◆ **WHAT IS EXPECTED**
From the first line of the records down to the one that holds "r²SCAN predicts that Ti2Ru4AgAl3", transcribe each line exactly and add nothing.

◆ **GIVEN RECORDS**
r²SCAN predicts that Mg2Ga (space group No. 129) (on the lattice of Mg2Si) has a phonon-limited in-plane resistivity ρ_ab at 300 K of 9.215 uOhm cm, a phonon contribution to the c-axis resistivity at 300 K of 18.01 uOhm cm, a total EPC strength λ of 0.401 and an electron MFP at 300 K of 11.95 nm.
r²SCAN predicts that Sc2GeSe (space group R-3m) (on the lattice of Sc2GeS) has a phonon-limited in-plane resistivity ρ_ab at 300 K of 18.25 uOhm cm, a phonon contribution to the c-axis resistivity at 300 K of 20.65 uOhm cm, a total EPC strength λ of 0.130 and an electron MFP at 300 K of 20.45 nm.
r²SCAN predicts that Ti2Ru4AgAl3 (space group No. 99) has a phonon-limited in-plane resistivity ρ_ab at 300 K of 14.44 uOhm cm, a phonon contribution to the c-axis resistivity at 300 K of 79.63 uOhm cm, a total EPC strength λ of 0.300 and an electron MFP at 300 K of 10.92 nm.
GGA-PBEsol gives Ti2AlC (space group No. 160) a phonon-limited in-plane resistivity ρ_ab at 300 K of 9.604 uOhm cm, a phonon contribution to the c-axis resistivity at 300 K of 71.03 uOhm cm, a total EPC strength λ of 0.160 and an electron MFP at 300 K of 14.15 nm. Experiment gives Ti2AlC (P63/mmc) a resistivity of 22.6 μΩ cm (298 K, electrical conductivity).
r²SCAN gives Ti3CuN (space group No. 194) (on the lattice of Ti3AuN) (remark: doubtful) a phonon-limited in-plane resistivity ρ_ab at 300 K of 99.09 uOhm cm, a phonon contribution to the c-axis resistivity at 300 K of 76.36 uOhm cm, a total EPC strength λ of 0.281 and an electron MFP at 300 K of 2.849 nm.
r²SCAN gives Ti3Au2Ga (space group No. 123) a phonon-limited in-plane resistivity ρ_ab at 300 K of 22.77 uOhm cm, a phonon contribution to the c-axis resistivity at 300 K of 54.09 uOhm cm, a total EPC strength λ of 0.573 and an electron MFP at 300 K of 3.569 nm.
r²SCAN gives V2CGe MAX phase (at 6 GPa) a phonon-limited in-plane resistivity ρ_ab at 300 K of 25.30 uOhm cm, a phonon contribution to the c-axis resistivity at 300 K of 24.81 uOhm cm, a total EPC strength λ of 0.436 and an electron MFP at 300 K of 5.217 nm. As measured, V2CGe (P63/mmc) at ambient pressure has a resistivity of 36 μΩ cm (300 K) and a resistivity of 21 μΩ cm (295 K).
r²SCAN predicts that V2W3N5 (space group No. 187) has a phonon-limited in-plane resistivity ρ_ab at 300 K of 22.17 uOhm cm, a phonon contribution to the c-axis resistivity at 300 K of 27.15 uOhm cm, a total EPC strength λ of 0.659 and an electron MFP at 300 K of 4.253 nm.
r²SCAN gives TaW2MoP4 (space group P3m1) a phonon-limited in-plane resistivity ρ_ab at 300 K of 21.00 uOhm cm, a phonon contribution to the c-axis resistivity at 300 K of 15.62 uOhm cm, a total EPC strength λ of 0.331 and an electron MFP at 300 K of 7.613 nm.
r²SCAN gives Lu2SnN (space group No. 166) a phonon-limited in-plane resistivity ρ_ab at 300 K of 16.71 uOhm cm, a phonon contribution to the c-axis resistivity at 300 K of 65.06 uOhm cm, a total EPC strength λ of 0.284 and an electron MFP at 300 K of 10.21 nm.
r²SCAN predicts that Mo2NiSi2 (space group No. 127) (remark: doubtful) has a phonon-limited in-plane resistivity ρ_ab at 300 K of 111.5 uOhm cm, a phonon contribution to the c-axis resistivity at 300 K of 69.93 uOhm cm, a total EPC strength λ of 0.360 and an electron MFP at 300 K of 3.083 nm.
r²SCAN gives TiVN (space group P3m1) a phonon-limited in-plane resistivity ρ_ab at 300 K of 42.37 uOhm cm, a phonon contribution to the c-axis resistivity at 300 K of 30.71 uOhm cm, a total EPC strength λ of 0.211 and an electron MFP at 300 K of 7.408 nm.
r²SCAN gives Mg2ZrPt3 (space group No. 123) (on the lattice of Mg2TaPt3) a phonon-limited in-plane resistivity ρ_ab at 300 K of 9.251 uOhm cm, a phonon contribution to the c-axis resistivity at 300 K of 10.35 uOhm cm, a total EPC strength λ of 0.391 and an electron MFP at 300 K of 19.33 nm.
r²SCAN predicts that Ti2CAs (space group No. 160) has a phonon-limited in-plane resistivity ρ_ab at 300 K of 37.68 uOhm cm, a phonon contribution to the c-axis resistivity at 300 K of 30.08 uOhm cm, a total EPC strength λ of 0.693 and an electron MFP at 300 K of 3.105 nm.
r²SCAN predicts that SrLuZn2Ga2 (space group P-3m1) has a phonon-limited in-plane resistivity ρ_ab at 300 K of 21.36 uOhm cm, a phonon contribution to the c-axis resistivity at 300 K of 49.28 uOhm cm, a total EPC strength λ of 0.394 and an electron MFP at 300 K of 8.065 nm.
r²SCAN predicts that CaCu (space group No. 166) has a phonon-limited in-plane resistivity ρ_ab at 300 K of 7.939 uOhm cm, a phonon contribution to the c-axis resistivity at 300 K of 10.23 uOhm cm, a total EPC strength λ of 0.195 and an electron MFP at 300 K of 17.31 nm.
## Mo-on-Al substitutional defect at a CsCl-type NiAl Σ5 (310)[001] symmetric tilt CSL boundary, number of solute atoms per unit GB area = 1.29 nm⁻²
RPBE results
remark: not checked against measurements
segregation energy from the same sort of site in bulk NiAl (negative if bound) at the most stable site: -0.36 eV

MnRh4In3 [P4/mmm, No. 123] | r2SCAN | largest atomic moment 4.12 μB | magnetisation 0.43 T | size of the spin polarisation at Fermi level 1 % | lead of parallel spins over the best other order 27 meV per magnetic atom
CuNb2CS2 [P3m1, No. 156] | r2SCAN with the coupling to phonons | Sommerfeld coefficient γ in r2SCAN, with any correction for spin-orbit coupling 5.70 mJ/(mol K²)
AgGaTe2 [I-42d] | r2SCANh | net magnetic moment 0.00 μB/atom
La4GeTe3 [Cmmm, No. 65] | PBEsol | formation energy -1.46 eV/atom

First-principles data

1. CoCu3In6 (P3m1), neutral interstitial copper, 30-atom cell, μ_i = μ_i(pure element): PBEsol formation enthalpy 0.82 eV
2. Cd4SnGeO8 (C2/m), neutral hydrogen in an interstitial position, 28-atom cell, μ_i = μ_i(pure element): PBEsol formation enthalpy -0.04 eV
3. H2CuSeO5 (P-1), neutral missing oxygen atom (site 5 of 5), 36-atom cell, μ_i = μ_i(pure element): PBEsol formation enthalpy 0.87 eV
4. InGa4AlP6 (Pmm2), neutral missing phosphorus atom (site 1 of 6), 24-atom cell, μ_i = μ_i(pure element): r²SCAN+rVV10 formation enthalpy 3.49 eV
5. Ba4GeP (Fddd), neutral missing phosphorus atom, 24-atom cell, μ_i = μ_i(pure element): PBEsol formation enthalpy 3.06 eV
6. IrRhCuSi (F-43m), neutral Rh-on-Si antisite, 32-atom cell, from the pure elements: r²SCAN+SOC formation enthalpy 2.73 eV
7. MgTi5 (P-6m2), neutral missing titanium atom (site 2 of 3), 24-atom simulation cell, Ti-rich chemical potentials: HSE06 (remark: doubtful: it includes the strain energy of another functional's geometry) formation enthalpy 2.81 eV
8. HfZrCN (I-4m2), neutral missing hafnium atom (next to 4 C and 2 N), 32-atom cell, μ_i = μ_i(pure element): r2SCAN formation enthalpy 6.20 eV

First-principles data

| Compound | Symmetry | Case | Functional | Result |
|---|---|---|---|---|
| ScNbAl$_4$ | F$\bar{4}$3m, No. 216 | - | MS1 | ΔE$_f$ -0.41 eV atom⁻¹ |
| ZrHf$_2$S$_2$Se$_4$ | P3m1, No. 156 | with the lattice vectors of ZrPt$_2$S$_2$Se$_4$ | r²SCAN+D3(BJ) | calculated VBM–CBM gap 0.21 eV |
| Y$_2$ZnPd$_3$ | R$\bar{3}$m, No. 166 | - | DFT (PBEsol) | ΔE$_f$ -0.78 eV atom⁻¹ |
| SrCaLi$_2$P$_2$ | P$\bar{3}$m1, No. 164 | - | r2SCAN meta-GGA | m$_e$* 0.49 m₀ |
| Ti$_2$Co | I4/mcm, No. 140 | - | HSE06 hybrid DFT | average DOS within approximately ±0.4 eV of the Fermi level 0.709 states/eV per atom; highest Γ-point phonon frequency of the simulation cell 320.5 cm-1 |
| Nb2SnS2Se4 | P3m1 | - | r²SCAN+D3(BJ)-ATM | average DOS within approximately ±0.2 eV of the Fermi level 0.489 states/eV per atom |
| AlNbO$_4$ | P2/c, No. 13 | - | r2SCAN meta-GGA | m$_e$* 1.45 m₀ |
| LiAuH$_2$ | R$\bar{3}$m, No. 166 | - | DFT (PBEsol) | minimum optical phonon frequency ω$_{min}$ at the Γ point (imaginary modes negative) 238.8 cm-1 |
First-principles data

Task: estimate the r2SCAN+rVV10 result for a Fe(100)/KZnF₃(100) junction.
Answer: shortest nearest-neighbor distance across the interface 2.12 Å and interface dipole Δ -0.166 eV

Q: What does r2SCAN+rVV10 give for P63/mmc Cr2AlC(0001) on Fm-3m MgO(100)?
A: The shortest nearest-neighbor distance across the interface is 2.28 Å and the interface dipole Δ is 2.62 eV.

Task: estimate the r2SCAN+rVV10 result for Pm-3m HoHg(100) on Fm-3m CaO(100).
Answer: shortest nearest-neighbor distance across the interface 2.40 Å and interface dipole Δ 3.04 eV

Task: estimate the r2SCAN+rVV10 result for a CoSi₂(111)/cubic C(111) junction.
Answer: shortest nearest-neighbor distance across the interface 1.89 Å

Q: What does r2SCAN+rVV10 give for a TaSi₂(10-10)/HgF₂(110) junction?
A: The shortest nearest-neighbor distance across the interface is 1.64 Å and the interface dipole Δ is -1.74 eV.

Q: What does r2SCAN+rVV10 give for a VN(100)/SrO(100) junction?
A: The shortest nearest-neighbor distance across the interface is 1.81 Å and the interface dipole Δ is 1.77 eV.

Q: What does r2SCAN+rVV10 give for a Ti₃Al(10-10)/PbO(100) junction?
A: The shortest nearest-neighbor distance across the interface is 1.81 Å and the interface dipole Δ is 1.12 eV.

Task: estimate the r2SCAN+rVV10 result for a LaGa₂(0001)/BeO(10-10) junction.
Answer: shortest nearest-neighbor distance across the interface 2.54 Å and interface dipole Δ 0.686 eV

First-principles data

r²SCAN predicts that niobium dioxyfluoride in P-1, triclinic has an electron effective mass of 1.10 electron masses.
r²SCAN+U+rVV10 gives TlCaMnBr6 (thallium calcium manganese bromide) in P-3, trigonal an electron effective mass of 3.70 electron masses.
r²SCAN+rVV10 predicts that Cs3Y2ScSe6 (cesium yttrium scandium selenide) in C2/m, monoclinic has an electron effective mass of 0.53 electron masses.
r²SCAN+U predicts that Ta2WO6 (tantalum tungsten oxide) in P42/mnm, tetragonal has an electron effective mass of 1.10 electron masses.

[r²SCAN] La2Y3ScO9 [P3m1, No. 156]: volume = 14.1 Å³/atom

Task: estimate the DFT (r2SCAN) result for Sc-substituted wurtzite AlN (50% cation-site substitution) ((0001) epitaxial film, +1% biaxial strain, alloy modeled by one Al24Sc24N48 SQS) (remark: the same calculation in r2SCAN+rVV10 missed its lab check).
Answer: electromechanical coupling kt² 45.5 %

Task: estimate the DFT (PBEsol) result for Y-substituted wurtzite GaN (33.3% cation-site substitution) ((0001) epitaxial film, +1% biaxial strain, alloy modeled by one Ga32Y16N48 SQS) (remark: not checked against measurements).
Answer: electromechanical coupling kt² 13.4 %

Task: estimate the hybrid DFT (HSE06) result for wurtzite Al0.75Sc0.25N with Be on 6.25% of the cation sites and compensating vacancies on 2.08% of the N sites (stress-free, one quasi-random Al33Sc12Be3N47 cell) (remark: the same calculation in r2SCAN+rVV10 missed its lab check).
Answer: electromechanical coupling kt² 15.2 %

Task: estimate the DFT (PBEsol) result for La-substituted wurtzite Ga0.75Sc0.25N (8.33% cation-site substitution) (fully relaxed, single Ga32Sc12La4N48 SQS) (remark: not checked against measurements).
Answer: electromechanical coupling kt² 10.6 %

Task: estimate the r2SCAN+rVV10 result for wurtzite AlN with Y on 8.33% of the cation sites ((0001) film at 0% biaxial strain, one quasi-random Al44Y4N48 cell) (remark: this method missed its lab check).
Answer: electromechanical coupling kt² 8.9 %

Q: What does DFT (PBEsol) give for Li and P co-doped wurtzite AlN (8.33% and 8.33% of cation sites, respectively) (fully relaxed, single Al40Li4P4N48 SQS) (remark: the same calculation in r2SCAN+rVV10 missed its lab check)?
A: The electromechanical coupling kt² is 6.5 %.

Q: What does hybrid DFT (HSE06) give for hexagonal wurtzite AlN with a cation-site Zn fraction of 4.17% and an anion-site O fraction of 4.17% (fully relaxed, single Al46Zn2N46O2 SQS) (remark: the same calculation in r2SCAN+rVV10 missed its lab check)?
A: The electromechanical coupling kt² is 7.0 %.

Task: estimate the DFT-LDA result for wurtzite AlN with Zn on 16.7% of the cation sites and Si on 16.7% of the cation sites ((0001) film at +2% biaxial strain, one quasi-random Al32Zn8Si8N48 cell) (remark: the same calculation in r2SCAN+rVV10 missed its lab check).
Answer: electromechanical coupling kt² 8.8 %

Computed values

When orthorhombic Ba2Sc2Ag2S4TeSe in #38 is calculated with HSE (remark: doubtful: it includes the strain energy of another functional's geometry), the mixing energy relative to BaScAgS2Se and BaScAgS2Te in the Cmcm structure is 7.484 meV/atom.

◆ **ANSWER SPACE**
r²SCAN predicts that Mg2Ga (space group No. 129) (on the lattice of Mg2Si) has a phonon-limited in-plane resistivity ρ_ab at 300 K of 9.215 uOhm cm, a phonon contribution to the c-axis resistivity at 300 K of 18.01 uOhm cm, a total EPC strength λ of 0.401 and an electron MFP at 300 K of 11.95 nm.
r²SCAN predicts that Sc2GeSe (space group R-3m) (on the lattice of Sc2GeS) has a phonon-limited in-plane resistivity ρ_ab at 300 K of 18.25 uOhm cm, a phonon contribution to the c-axis resistivity at 300 K of 20.65 uOhm cm, a total EPC strength λ of 0.130 and an electron MFP at 300 K of 20.45 nm.
r²SCAN predicts that Ti2Ru4AgAl3 (space group No. 99) has a phonon-limited in-plane resistivity ρ_ab at 300 K of 14.44 uOhm cm, a phonon contribution to the c-axis resistivity at 300 K of 79.63 uOhm cm, a total EPC strength λ of 0.300 and an electron MFP at 300 K of 10.92 nm.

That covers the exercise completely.